January 1, 2023
Over the past nine days, I’ve spent more time playing the piano, reading, and writing. Solitary activities that allow me to reflect on memories, unanswered questions, the future, and ultimately my grief. My father passed away peacefully the night before Christmas Eve. I’ve expressed at length the emotions I’m going through in other writing that for the moment I’ll keep for myself. He made it to 96 and half, but I would have wished to see his “eleventy-first” birthday (111) like Bilbo Baggins. I wasn’t until he was in his 90s that I realized how incredibly special it is to be in the presence of someone who has lived nearly a century. He was alive in 11 different decades. From the Roaring 20s to the 2020s. Lived through the Great Depression, World War II, the Cold War. Saw trains evolve from Steam Engines to Diesel to Electric. His first car had to be manually cranked to start it and lately rode in a car that can pretty much drive itself. Air travel was on propeller planes when he was born and he lived to see the landing on the moon, voyagers launched and continue to travel billions of miles from earth, and even a helicopter take first flight on Mars.

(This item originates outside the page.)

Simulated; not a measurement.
{"formula": "Ca2PI", "space_group": "R-3m", "property": "infrared spectrum", "method": {"name": "r²SCAN+rVV10, from the harmonic vibrations at Γ and the Born charges, with the response to a field in r²SCAN", "program": "dft", "known_error": "In our tests of r²SCAN on 200 measured infrared and Raman lines of 41 crystals, half of the frequencies were within 1.6% and nine in ten within 7%, soft ones worst, but no intensity was compared with a measurement."}, "notes": ["By symmetry, the optical modes are A1g + Eg, seen in Raman spectra alone; and 2A2u + 2Eu, seen in infrared spectra alone.", "Only a few kinds of bond are examined in naming a mode's motion, so it may also stretch others.", "The lines are at their harmonic, transverse frequencies. Stability away from Γ wasn't calculated. Intensities are areas, averaged over directions and for a mole of the formula as it's written. A relative one has the largest as 100, and is null where symmetry forbids the line. Brackets give the direction of the field that is absorbed. Only the main shares of the kinetic energy are given.", "The values leave out spin–orbit coupling.", "The remaining notes are on the crystal's structure and ground state.", "The gap in r²SCAN+rVV10 is typically 20 to 30% too narrow, by our tests."], "caution": "The crystal's structure or ground state is in some doubt; see the notes after the results.", "structure": {"cell": {"a": 4.28, "c": 22.096}, "sites": [["Ca", "6c", 0, 0, 0.2697], ["P", "3a", 0, 0, 0], ["I", "3b", 0, 0, 0.5]], "relaxed_in": "r²SCAN+rVV10", "starting_structure": "a measured one from the Crystallography Open Database"}, "values": {"infrared_active_lines": 4, "strongest_line_cm-1": 260, "its_intensity_km_per_mol": 1188, "total_intensity_km_per_mol": 1651, "highest_polar_longitudinal_frequency_cm-1": 339, "lines": [{"frequency_cm-1": 73, "symmetry": "Eu (⊥ c)", "relative_intensity": 5, "raman_active": false, "kinetic_energy": "I 47%, Ca 38%"}, {"frequency_cm-1": 111, "symmetry": "A2u (∥ c)", "relative_intensity": 6, "raman_active": false, "kinetic_energy": "I 46%, Ca 44%"}, {"frequency_cm-1": 166, "symmetry": "Eg", "relative_intensity": null, "raman_active": true, "kinetic_energy": "Ca 100%"}, {"frequency_cm-1": 246, "symmetry": "A1g", "relative_intensity": null, "raman_active": true, "kinetic_energy": "Ca 100%"}, {"frequency_cm-1": 258, "symmetry": "A2u (∥ c)", "relative_intensity": 29, "raman_active": false, "kinetic_energy": "P 77%, Ca 23%", "motion": "stretches Ca–P"}, {"frequency_cm-1": 260, "symmetry": "Eu (⊥ c)", "relative_intensity": 100, "raman_active": false, "kinetic_energy": "P 72%, Ca 28%", "motion": "stretches Ca–P"}]}, "ground_state": {"method": "r²SCAN+rVV10", "program": "dft", "energy_above_hull_meV_per_atom": 0, "magnetic_order": "none"}, "notes_on_the_results": {"notes": ["The Born charges, as means over directions and each element's atoms, are 2.22 for Ca, −3.02 for P and −1.42 for I.", "The remaining notes are on the crystal's structure and ground state.", "Learned potentials relaxed some other structures of this formula and put them higher, and DFT didn't calculate them, so one may still be lower."]}, "run_times": {"this_property": ["r²SCAN+rVV10 finite-difference Γ-point phonons with their ground state (4 atoms, 196 k-points): 12 s on 16 vCPUs (AMD EPYC).", "r²SCAN DFPT permittivity and Born charges with their ground state (4 atoms, 196 k-points, further k-points of its own for the field's response): 21 s on 4 vCPUs (AMD EPYC).", "Together these used 4.6 vCPU-minutes."]}}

35,243 is the number of days my father was alive. What an amazing life he lived, and how I will miss him dearly. I know we will see each other again when my day comes, and I hope that when I stand before him once more, he will be proud of the life I’ve lived.
I’ll be posting daily once more as a sort of journal of my quest to find my way, heal, and make my dad proud. He was an excellent father and although he’s no longer with me in person, his teachings and memories will forever remain with me.
I miss you Dad, and I will always love you!